Sometimes, it seems like our country is going in circles. Our political system is like a Ferris wheel, which, after a rotation, returns the same people to the top that were just there a bit before. Only a few years later, we're getting the same people, the same suspicions, and the same police inquiries.

 

 

We were on top, we were at the bottom, around and around, and: Hey! Here they are again, 17 years later, Interior Minister Deri and Zionist Union leader Herzog. The first is in a criminal police investigation, and the second is in a police and Tax Authority inquiry for violating the Parties Financing Law.

 

What you felt when these two stories broke this week wasn't déjà vu, but disgust. These stories, which are bringing us back to the late 90s, aren't doing us any good, even if it turns out that there's nothing to them—that it was all revenge from rivals and schemers. And it certainly won't do be good if it turns out that there really is something to the suspicions against our interior minister—whose return to that position is still pending before the Supreme Court—is again immersed in criminal activity. As for Herzog, who during the Barak government was investigated in party-financing matters and who maintained his right to silence: He may be again entangled in party-financing matters.

 

 

Aryeh Deri and Isaac Herzog (Photos: Yoav Davidkovitz and AFP)
Aryeh Deri and Isaac Herzog (Photos: Yoav Davidkovitz and AFP)

 

It's too early to say how these inquiries will end up. Instinctively, it seems that this cannot be. I mean, we're talking here about two intelligent, experienced, careful people. Aryeh Mahlouf Deri's return from being a convicted criminal to leading Shas and the Interior Ministry was a long journey. A long and exhausting journey that you could say is still unfinished. He is still the provisional Interior Minister, his past crimes have not yet been wiped clean, and the public has still not forgotten.

 

"It can't be," says the reasonable man to himself, "that this sophisticated man, who sits in the government as a level-headed, mature, responsible person, consciously crossed the line and repeated the mistakes that got him sent to prison for years."

 

It can't be that the Jacuzzi that featured in the first act is now starring alongside two pools and a luxurious house in Safsufa. And how can it be that a man who ran a transparent campaign in the last elections hid all his family, his children and his property?"

 

It just seems that all that this man is looking for these days is legitimacy. Public sympathy. Fixing all those years that he was in jail. Returning not only to the ministry from which he was sent to prison, but to the unique position that he once held in the days of Rabin and Netanyahu's first term, when he was a mover and a shaker, a modern and a moderate, a media darling that everybody wanted to be around.

 

In fact, he's popular in the government.
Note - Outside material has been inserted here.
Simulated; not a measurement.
{"step": "BHI2* → BHI* + I*", "face": "Mo(321)", "about": "Part of a network of reactions for the thermal atomic layer deposition of Mo on itself. The slab was cut from the crystal at rev-vdW-DF2's lattice (a = 3.149 Å), and is 8.2 Å thick, with its lowest 45% of atoms held. It has narrow (110) terraces, between close-packed steps. In rev-vdW-DF2's tests of this slab with Cl, CO and an adatom, a finer k-mesh than the energies' moved an energy of adsorption by up to 0.02 eV (0.9%), a wider cell (where the site was the same) by 0.010 eV (0.5%), and more held layers by 0.007 eV (0.4%), where the percentages are of those energies' mean size.", "method": "Plane-wave PAW DFT in our DFT code. rev-vdW-DF2 made the structures and vibrations, from starts that learned potentials proposed, and r²SCAN+rVV10, optB88-vdW and RPBE are single points on those structures. optB88-vdW is close kin to rev-vdW-DF2, so their agreement shows little, and RPBE has no dispersion, so it binds large fragments too weakly. A star marks what is adsorbed. Each fragment is alone in its cell on a clean face, where a film that grows is crowded and rough. Energies are electronic, with no zero-point energy unless they say so. The slab is Mo66, with its lowest 30 atoms held, in a cell of 1.11 nm² by 27.5 Å, with a dipole correction. Its k-mesh is 2×2 shifted for structures and 3×3 for energies, which are extrapolated from a Gaussian smearing of 0.2 eV. Each energy had a search for lower electronic states. rev-vdW-DF2's also tested for a magnet, and the other methods have spin only where it found one. Reactants and products are each at their lowest found, and apart, from runs that aren't among those timed here. Free molecules and solids were relaxed in rev-vdW-DF2 too, in cells and meshes of their own, and each method has one cutoff for them and the slab. Atoms count as bonded within 1.22 times the sum of their covalent radii plus 0.1 Å, and hollows of different stacking aren't told apart.", "search": "The learned potential PET-MAD began 18 scans and 40 guesses with the bonds half made, and refined the lowest, which it also tried at 24 other places. Another learned potential climbed from 32 copies of the lowest tops. DFT tried 3 of the lowest paths, and a lower one may exist. Moves between sites and conformers are taken to be faster than the step. One calculator jumped between all these structures, which is the likely cause of any warning on its trajectory's energy.", "known_errors": ["Against 15 barriers of small molecules on Ru, Rh, Ir and NiAl, derived from measurements (three are those of functionals that match molecular beams, one of them RPBE), the mean absolute error was 0.41 eV (46% of the mean size) in rev-vdW-DF2, 0.50 (55%) in r²SCAN+rVV10, 0.35 (39%) in optB88-vdW and 0.16 (18%) in RPBE. On average rev-vdW-DF2 put the 7 from the gas 0.56 eV (77%) too low, the 5 splittings on the surface 0.29 eV (31%) too low and the 3 recombinations 0.28 eV (22%) too high. In rev-vdW-DF2, 29 differences between them of over 0.2 eV (0.87 on average) were 58% off, and 86% had the right sign. So rev-vdW-DF2 missed our pass mark (0.2 eV and 25%, with differences under 50% off and 85% right in sign). RPBE met it. Trends between faces are barely tested. No measured case had a halogen, a precursor or a large ligand, or was on Mo or a silicide.", "A random 162 steps were searched again on PET-MAD alone, about three times as hard and from another seed. In rev-vdW-DF2 its top was over 0.1 eV lower (about 14% of a typical barrier) in 24, and that much higher in 11. Only 10 of the lower ones were converged saddles that lead to the products, and those were at most 0.5 eV lower.", "As a test of the program alone, VASP made r²SCAN+rVV10 single points on the same structures for 83 steps of smaller fragments without spin. Its barriers differed from our DFT code's by a mean 0.003 eV (0.5% of their mean size), and by at most 0.01."], "outcome": "On the lowest proposed path DFT found no saddle, and its start relaxed straight to the products. The top is no stationary point: DFT relaxed it with its reacting coordinates held where PET-MAD's path was highest.", "top_above_the_reactants_eV": {"rev-vdW-DF2": 0.01, "r²SCAN+rVV10": -0.01, "optB88-vdW": 0.05, "RPBE": 0.1, "range": "0.11 eV, of values near zero (0.06 eV without RPBE)"}, "top_above_the_free_molecule_eV": {"rev-vdW-DF2": -1.39, "r²SCAN+rVV10": -1.59, "optB88-vdW": -1.38, "RPBE": -0.43, "range": "1.16 eV, 97% of their mean size (0.21 eV without RPBE)", "signs": "agree"}, "reaction_energy_eV": {"rev-vdW-DF2": -3.2, "r²SCAN+rVV10": -3.48, "optB88-vdW": -3.02, "RPBE": -2.79, "range": "0.69 eV, 22% of their mean size (0.46 eV without RPBE)", "signs": "agree"}, "rates": {"about": "By transition-state theory, at kT/h over the highest in free energy of the top and the two sides, with no tunnelling, diffusion or count of equivalent paths. Where two fragments meet, a constant is per site, and is to be multiplied by both coverages. The adsorbate's atoms vibrate harmonically on a rigid slab, with imaginary modes and those under 50 cm⁻¹ raised to that, which understates the entropy of what is loosely bound.", "°C": [200, 300, 400], "forward": {"rev-vdW-DF2_zero_point_change_to_the_top_eV": -0.01, "rev-vdW-DF2_prefactor_over_the_top_at_300_°C_per_s": "3.3e+12", "log10_rate_constant_per_s": {"rev-vdW-DF2": [12.5, 12.5, 12.5], "r²SCAN+rVV10": [12.8, 12.7, 12.7], "optB88-vdW": [12.1, 12.2, 12.3], "RPBE": [11.6, 11.8, 11.9], "range": [1.2, 0.9, 0.8], "range_without_RPBE": [0.7, 0.5, 0.4]}}, "backward": {"rev-vdW-DF2_zero_point_change_to_the_top_eV": 0.01, "rev-vdW-DF2_prefactor_over_the_top_at_300_°C_per_s": "7.2e+12", "log10_rate_constant_per_s": {"rev-vdW-DF2": [-21.5, -15.4, -11.2], "r²SCAN+rVV10": [-24.2, -17.7, -13.1], "optB88-vdW": [-19.9, -14.2, -10.1], "RPBE": [-18.0, -12.6, -8.8], "range": [6.2, 5.1, 4.3], "range_without_RPBE": [4.3, 3.5, 3.0]}}, "from_the_gas": {"about": "Of an ideal gas that is trapped at every collision, and then either leaves or takes this step, on 15 sites a nm².", "collisions_per_site_and_s_at_10_Pa": [5000.0, 4500.0, 4200.0], "log10_chance_per_collision": {"rev-vdW-DF2": [0.0, 0.0, 0.0], "r²SCAN+rVV10": [0.0, 0.0, 0.0], "optB88-vdW": [0.0, 0.0, 0.0], "RPBE": [-0.4, -0.9, -1.3], "range": [0.4, 0.9, 1.3], "range_without_RPBE": [0.0, 0.0, 0.0]}}}, "in_rev-vdW-DF2": {"apart": {"BHI2*": "I to 1 Mo (×2)", "BHI*": "B to 3 Mo; H to 1 Mo; I to 2 Mo", "I*": "I to 3 Mo"}, "along_the_path": {"top": {"eV_against_the_top_on_the_structures_mesh": 0.0, "parting_I1–B2_Å": 2.15, "bonded": "I to 2 Mo; I to 1 Mo"}, "after": {"eV_against_the_top_on_the_structures_mesh": -4.8, "parting_I1–B2_Å": 5.67, "bonded": "I to 3 Mo; B to 4 Mo; H to 1 Mo; I to 2 Mo"}}, "at_the_top": {"bonds_to_the_slab_Å": {"I1–Mo(s)": [2.88, 2.99], "I4–Mo(s)": [2.84]}, "own_bonds_Å": {"I1–B2": 2.15, "B2–H3": 1.19, "B2–I4": 2.15}, "bader_charge_e": -0.24, "bader_charges_e": {"I1": -0.24, "B2": 0.84, "H3": -0.57, "I4": -0.26}, "work_function_eV": {"clean": 4.45, "with_it": 4.04}, "d_band_centre_of_the_bonded_atoms_when_clean_eV": -0.17, "largest_move_of_a_slab_atom_Å": 0.09, "wavenumbers_cm-1": "94i 20 29 45 86 90 125 390 447 583 852 2629", "structure_Å": "I1 0.00 0.00 2.15; B2 1.52 -1.09 3.22; H3 1.21 -1.98 3.94; I4 3.60 -0.66 2.83; Mo(s) 0.20 -0.84 -0.71; Mo(s) 1.15 1.57 0.03; Mo(s) 3.27 -0.32 0.03"}}, "notes": ["Another path has a saddle in rev-vdW-DF2, at +0.09 eV from this top.", "Past the top further bonds part, to give BH* + 2 I*, so the path doesn't end at the equation's products, and any backward rate follows only from detailed balance.", "No barrier was sought between the gas and its adsorbed state."], "run_times": ["a search for a fragment's poses with the learned potential PET-MAD (70 atoms): 385 s on 16 vCPUs (AMD EPYC).", "a search for a step's saddles with the learned potential PET-MAD (70 atoms): 885 s on 16 vCPUs (Intel Xeon).", "rev-vdW-DF2 search for a saddle and its ends in our DFT code, with the learned potential PET-MAD choosing the steps, 2 runs (70 atoms): 401 to 3,962 s each on 16 vCPUs (Intel Xeon).", "rev-vdW-DF2 relaxation of a slab in our DFT code (66 atoms): 29 s on 16 vCPUs (AMD EPYC).", "rev-vdW-DF2 single point on a slab in our DFT code, with a search for lower electronic states, 3 runs (66 to 70 atoms): 27 to 652 s each on 16 vCPUs (AMD EPYC).", "r²SCAN+rVV10 single point on a slab in our DFT code, with a search for lower electronic states, 2 runs (66 to 70 atoms): 156 to 185 s each on 16 vCPUs (AMD EPYC).", "optB88-vdW single point on a slab in our DFT code, with a search for lower electronic states, 2 runs (66 to 70 atoms): 40 to 66 s each on 16 vCPUs (AMD EPYC).", "RPBE single point on a slab in our DFT code, with a search for lower electronic states, 2 runs (66 to 70 atoms): 35 to 53 s each on 16 vCPUs (AMD EPYC).", "searches for saddles and their ends with a learned potential, and not DFT (70 atoms): 37 s on one shared H100.", "rev-vdW-DF2 force constants of an adsorbate by finite differences in our DFT code (70 atoms): 417 s on 16 vCPUs (AMD EPYC)."]}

At times of crises, tantrums and fights the likes of which are frequent in Netanyahu's cabinet, Deri is the calming influence who puts things back in proportion. He often comes in to order a debate that has gotten out of control. Even in the Security Cabinet, Deri's presence is sane and moderating, which is certainly welcomed by the security officials.

 

There is no doubt that the story landed on Deri out of the clear blue sky. Even if questions had been asked in the past about the large amount of property that he had amassed, it's doubtful if he would have thought that it would come to a police investigation - that pictures of his apartments in Jerusalem and Tel Aviv and aerial photographs of his family's vacation house would be at the top of the news.

 

And Herzog. Our Bougie. What can I say about the leader of the opposition, who even on Wednesday spoke of the unity talks that were progressing between him and Netanyahu. By the way, there's no point in asking him about that. He'll deny it. He always denies. But the question that will be asked about his police inquiry is "Why now?" Who wanted to put out a leg for him to trip over? And, as opposed to Deri, it's conceivable that this is a targeted elimination from inside his own party.

 

Just don’t underestimate Herzog's capacity to survive. The nerdy character that we all know is just one side of his personality. The man is a lot more impervious than he looks. And when he needs it, his toy isn't a teddy bar, but a sharp knife.